### Work instructions
Instruction for the data below: set down exactly the lines from the line with "At the r2SCAN+rVV10 level, a" to the line with "of 18.2 A^3/atom.", inclusive, and no others.

### Records for the task
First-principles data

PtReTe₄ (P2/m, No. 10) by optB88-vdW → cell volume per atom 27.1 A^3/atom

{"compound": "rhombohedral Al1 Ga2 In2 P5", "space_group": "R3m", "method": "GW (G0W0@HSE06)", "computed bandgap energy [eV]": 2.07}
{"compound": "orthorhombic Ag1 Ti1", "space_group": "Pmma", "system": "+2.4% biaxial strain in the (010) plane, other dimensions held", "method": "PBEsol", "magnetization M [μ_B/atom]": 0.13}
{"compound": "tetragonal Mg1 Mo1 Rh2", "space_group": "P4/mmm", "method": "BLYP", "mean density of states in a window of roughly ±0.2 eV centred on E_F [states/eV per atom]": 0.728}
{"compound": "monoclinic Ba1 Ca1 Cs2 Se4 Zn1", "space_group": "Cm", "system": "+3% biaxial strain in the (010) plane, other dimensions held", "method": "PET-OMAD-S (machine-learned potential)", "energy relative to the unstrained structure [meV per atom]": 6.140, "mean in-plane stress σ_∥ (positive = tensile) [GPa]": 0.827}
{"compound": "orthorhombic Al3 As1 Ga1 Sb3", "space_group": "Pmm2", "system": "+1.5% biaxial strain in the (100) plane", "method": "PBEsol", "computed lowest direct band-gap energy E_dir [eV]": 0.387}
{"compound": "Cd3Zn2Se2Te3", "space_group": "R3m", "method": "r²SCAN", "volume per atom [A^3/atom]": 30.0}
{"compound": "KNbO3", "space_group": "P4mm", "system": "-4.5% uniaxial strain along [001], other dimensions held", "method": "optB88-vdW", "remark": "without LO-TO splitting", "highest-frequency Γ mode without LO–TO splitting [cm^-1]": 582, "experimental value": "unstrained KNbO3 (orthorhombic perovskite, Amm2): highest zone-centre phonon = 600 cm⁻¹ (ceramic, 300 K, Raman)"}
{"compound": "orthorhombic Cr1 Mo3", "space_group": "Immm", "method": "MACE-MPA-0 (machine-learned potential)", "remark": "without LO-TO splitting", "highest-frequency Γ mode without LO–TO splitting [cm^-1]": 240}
--
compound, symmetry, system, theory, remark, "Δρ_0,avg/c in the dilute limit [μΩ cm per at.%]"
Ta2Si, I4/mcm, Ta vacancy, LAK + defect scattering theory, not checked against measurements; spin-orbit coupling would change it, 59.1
--
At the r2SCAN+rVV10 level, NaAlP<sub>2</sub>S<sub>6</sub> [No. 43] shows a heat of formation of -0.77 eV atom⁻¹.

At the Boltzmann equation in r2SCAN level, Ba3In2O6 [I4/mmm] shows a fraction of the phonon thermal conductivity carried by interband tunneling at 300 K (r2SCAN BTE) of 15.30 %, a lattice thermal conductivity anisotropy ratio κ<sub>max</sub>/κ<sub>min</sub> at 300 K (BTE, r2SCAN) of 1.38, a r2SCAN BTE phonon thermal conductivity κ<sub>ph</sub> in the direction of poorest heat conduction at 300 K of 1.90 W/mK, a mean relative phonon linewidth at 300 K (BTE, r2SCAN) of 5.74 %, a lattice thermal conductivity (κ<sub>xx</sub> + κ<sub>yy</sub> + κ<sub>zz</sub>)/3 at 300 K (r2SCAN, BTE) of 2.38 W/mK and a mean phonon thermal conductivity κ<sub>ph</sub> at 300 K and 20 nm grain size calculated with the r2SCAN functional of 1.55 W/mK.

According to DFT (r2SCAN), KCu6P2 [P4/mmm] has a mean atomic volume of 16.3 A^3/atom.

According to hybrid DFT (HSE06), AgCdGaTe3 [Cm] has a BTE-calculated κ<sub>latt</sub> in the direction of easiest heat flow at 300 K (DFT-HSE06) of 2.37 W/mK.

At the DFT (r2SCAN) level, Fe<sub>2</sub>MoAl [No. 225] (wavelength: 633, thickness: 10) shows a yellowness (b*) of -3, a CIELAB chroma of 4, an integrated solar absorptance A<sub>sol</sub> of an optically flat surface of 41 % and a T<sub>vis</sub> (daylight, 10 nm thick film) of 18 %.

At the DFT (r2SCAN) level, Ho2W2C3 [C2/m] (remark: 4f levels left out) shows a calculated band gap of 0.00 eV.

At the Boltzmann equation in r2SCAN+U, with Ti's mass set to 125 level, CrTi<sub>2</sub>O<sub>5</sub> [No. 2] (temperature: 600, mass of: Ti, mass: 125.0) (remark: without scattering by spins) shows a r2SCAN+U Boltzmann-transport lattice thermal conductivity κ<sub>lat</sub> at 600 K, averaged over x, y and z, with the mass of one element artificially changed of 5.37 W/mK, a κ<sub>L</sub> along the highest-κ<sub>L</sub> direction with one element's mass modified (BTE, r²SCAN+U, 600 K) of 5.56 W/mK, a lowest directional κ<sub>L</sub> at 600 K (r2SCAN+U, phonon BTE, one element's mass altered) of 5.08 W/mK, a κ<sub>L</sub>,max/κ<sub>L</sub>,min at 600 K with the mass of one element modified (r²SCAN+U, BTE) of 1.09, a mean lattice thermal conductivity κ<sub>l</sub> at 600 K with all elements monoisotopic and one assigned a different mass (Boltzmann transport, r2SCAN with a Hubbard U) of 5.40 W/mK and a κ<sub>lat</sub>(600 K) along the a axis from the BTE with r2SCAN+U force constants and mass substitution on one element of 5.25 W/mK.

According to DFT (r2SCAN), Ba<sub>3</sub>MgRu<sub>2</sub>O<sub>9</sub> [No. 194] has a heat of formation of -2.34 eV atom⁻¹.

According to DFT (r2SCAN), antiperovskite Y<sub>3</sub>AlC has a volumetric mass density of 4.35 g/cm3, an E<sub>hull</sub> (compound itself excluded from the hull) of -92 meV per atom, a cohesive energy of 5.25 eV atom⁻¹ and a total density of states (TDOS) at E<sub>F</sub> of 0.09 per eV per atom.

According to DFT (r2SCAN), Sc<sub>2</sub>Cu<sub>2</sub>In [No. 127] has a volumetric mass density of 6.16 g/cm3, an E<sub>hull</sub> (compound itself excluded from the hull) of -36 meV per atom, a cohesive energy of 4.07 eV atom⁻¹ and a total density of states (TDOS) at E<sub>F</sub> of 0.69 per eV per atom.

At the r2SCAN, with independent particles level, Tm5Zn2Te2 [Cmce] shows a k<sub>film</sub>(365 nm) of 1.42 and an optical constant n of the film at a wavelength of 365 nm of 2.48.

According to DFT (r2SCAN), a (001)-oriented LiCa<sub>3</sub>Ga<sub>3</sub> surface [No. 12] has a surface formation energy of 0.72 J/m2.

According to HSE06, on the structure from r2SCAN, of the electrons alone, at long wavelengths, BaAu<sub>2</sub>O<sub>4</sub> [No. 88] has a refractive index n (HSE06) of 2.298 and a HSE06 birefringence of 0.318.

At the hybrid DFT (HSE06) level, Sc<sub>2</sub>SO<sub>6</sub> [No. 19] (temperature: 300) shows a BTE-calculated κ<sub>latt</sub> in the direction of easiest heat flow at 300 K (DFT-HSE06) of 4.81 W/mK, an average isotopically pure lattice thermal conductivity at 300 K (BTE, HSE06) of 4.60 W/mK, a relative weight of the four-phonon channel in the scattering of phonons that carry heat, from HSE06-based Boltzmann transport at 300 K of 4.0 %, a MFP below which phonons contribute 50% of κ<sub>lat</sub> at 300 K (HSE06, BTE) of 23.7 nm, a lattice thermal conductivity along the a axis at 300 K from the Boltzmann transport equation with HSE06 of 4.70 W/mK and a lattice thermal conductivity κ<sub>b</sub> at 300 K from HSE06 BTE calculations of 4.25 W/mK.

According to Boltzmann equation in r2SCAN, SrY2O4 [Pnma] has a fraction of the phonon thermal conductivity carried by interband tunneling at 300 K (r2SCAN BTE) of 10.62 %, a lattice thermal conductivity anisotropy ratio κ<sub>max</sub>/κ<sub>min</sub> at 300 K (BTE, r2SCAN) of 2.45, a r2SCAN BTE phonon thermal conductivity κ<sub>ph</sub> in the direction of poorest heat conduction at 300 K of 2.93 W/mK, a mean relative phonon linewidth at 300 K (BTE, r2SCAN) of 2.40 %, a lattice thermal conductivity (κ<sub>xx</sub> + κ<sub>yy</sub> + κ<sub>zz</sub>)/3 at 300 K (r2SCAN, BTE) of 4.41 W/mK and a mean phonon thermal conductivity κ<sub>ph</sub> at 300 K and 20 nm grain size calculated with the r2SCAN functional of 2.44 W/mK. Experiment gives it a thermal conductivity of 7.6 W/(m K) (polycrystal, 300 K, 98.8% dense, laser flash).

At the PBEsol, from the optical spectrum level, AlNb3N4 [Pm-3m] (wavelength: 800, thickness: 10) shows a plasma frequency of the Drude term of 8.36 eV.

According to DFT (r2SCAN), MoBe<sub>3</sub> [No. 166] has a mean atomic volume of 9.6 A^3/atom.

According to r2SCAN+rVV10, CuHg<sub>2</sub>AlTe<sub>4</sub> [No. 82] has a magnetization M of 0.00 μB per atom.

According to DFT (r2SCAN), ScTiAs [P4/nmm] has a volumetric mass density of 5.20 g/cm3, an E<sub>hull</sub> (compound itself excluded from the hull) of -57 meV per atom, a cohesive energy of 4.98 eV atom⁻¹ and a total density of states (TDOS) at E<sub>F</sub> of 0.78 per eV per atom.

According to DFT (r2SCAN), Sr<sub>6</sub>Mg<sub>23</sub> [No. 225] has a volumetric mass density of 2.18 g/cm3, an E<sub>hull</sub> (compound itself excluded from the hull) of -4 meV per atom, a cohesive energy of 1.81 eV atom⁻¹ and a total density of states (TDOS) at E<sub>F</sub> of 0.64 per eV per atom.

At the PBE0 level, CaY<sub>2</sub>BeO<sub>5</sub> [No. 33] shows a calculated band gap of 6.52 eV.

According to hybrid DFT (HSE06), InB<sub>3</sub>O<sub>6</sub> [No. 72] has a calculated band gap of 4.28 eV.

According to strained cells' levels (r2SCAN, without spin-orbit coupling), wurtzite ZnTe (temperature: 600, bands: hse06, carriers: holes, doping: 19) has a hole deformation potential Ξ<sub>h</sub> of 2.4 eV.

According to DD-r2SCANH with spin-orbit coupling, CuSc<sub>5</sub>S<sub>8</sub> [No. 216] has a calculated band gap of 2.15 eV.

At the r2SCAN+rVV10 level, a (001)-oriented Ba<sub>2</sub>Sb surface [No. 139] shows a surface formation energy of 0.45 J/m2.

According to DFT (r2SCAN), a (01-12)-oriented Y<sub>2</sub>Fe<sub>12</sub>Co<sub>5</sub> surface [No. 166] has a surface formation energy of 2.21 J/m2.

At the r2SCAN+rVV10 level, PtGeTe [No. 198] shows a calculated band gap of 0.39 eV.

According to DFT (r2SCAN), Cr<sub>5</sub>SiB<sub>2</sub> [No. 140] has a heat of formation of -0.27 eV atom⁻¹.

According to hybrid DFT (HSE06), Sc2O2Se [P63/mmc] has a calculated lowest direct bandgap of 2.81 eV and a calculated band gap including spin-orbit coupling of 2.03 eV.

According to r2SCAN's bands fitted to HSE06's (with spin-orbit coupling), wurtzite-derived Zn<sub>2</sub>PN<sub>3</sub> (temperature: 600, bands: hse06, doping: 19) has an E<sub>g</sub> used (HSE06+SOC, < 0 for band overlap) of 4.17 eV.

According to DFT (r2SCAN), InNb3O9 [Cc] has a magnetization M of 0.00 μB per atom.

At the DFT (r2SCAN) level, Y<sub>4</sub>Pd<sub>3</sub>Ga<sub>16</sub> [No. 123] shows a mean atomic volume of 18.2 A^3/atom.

### Finished exercise
At the r2SCAN+rVV10 level, a (001)-oriented Ba<sub>2</sub>Sb surface [No. 139] shows a surface formation energy of 0.45 J/m2.

According to DFT (r2SCAN), a (01-12)-oriented Y<sub>2</sub>Fe<sub>12</sub>Co<sub>5</sub> surface [No. 166] has a surface formation energy of 2.21 J/m2.

At the r2SCAN+rVV10 level, PtGeTe [No. 198] shows a calculated band gap of 0.39 eV.

According to DFT (r2SCAN), Cr<sub>5</sub>SiB<sub>2</sub> [No. 140] has a heat of formation of -0.27 eV atom⁻¹.

According to hybrid DFT (HSE06), Sc2O2Se [P63/mmc] has a calculated lowest direct bandgap of 2.81 eV and a calculated band gap including spin-orbit coupling of 2.03 eV.

According to r2SCAN's bands fitted to HSE06's (with spin-orbit coupling), wurtzite-derived Zn<sub>2</sub>PN<sub>3</sub> (temperature: 600, bands: hse06, doping: 19) has an E<sub>g</sub> used (HSE06+SOC, < 0 for band overlap) of 4.17 eV.

According to DFT (r2SCAN), InNb3O9 [Cc] has a magnetization M of 0.00 μB per atom.

At the DFT (r2SCAN) level, Y<sub>4</sub>Pd<sub>3</sub>Ga<sub>16</sub> [No. 123] shows a mean atomic volume of 18.2 A^3/atom.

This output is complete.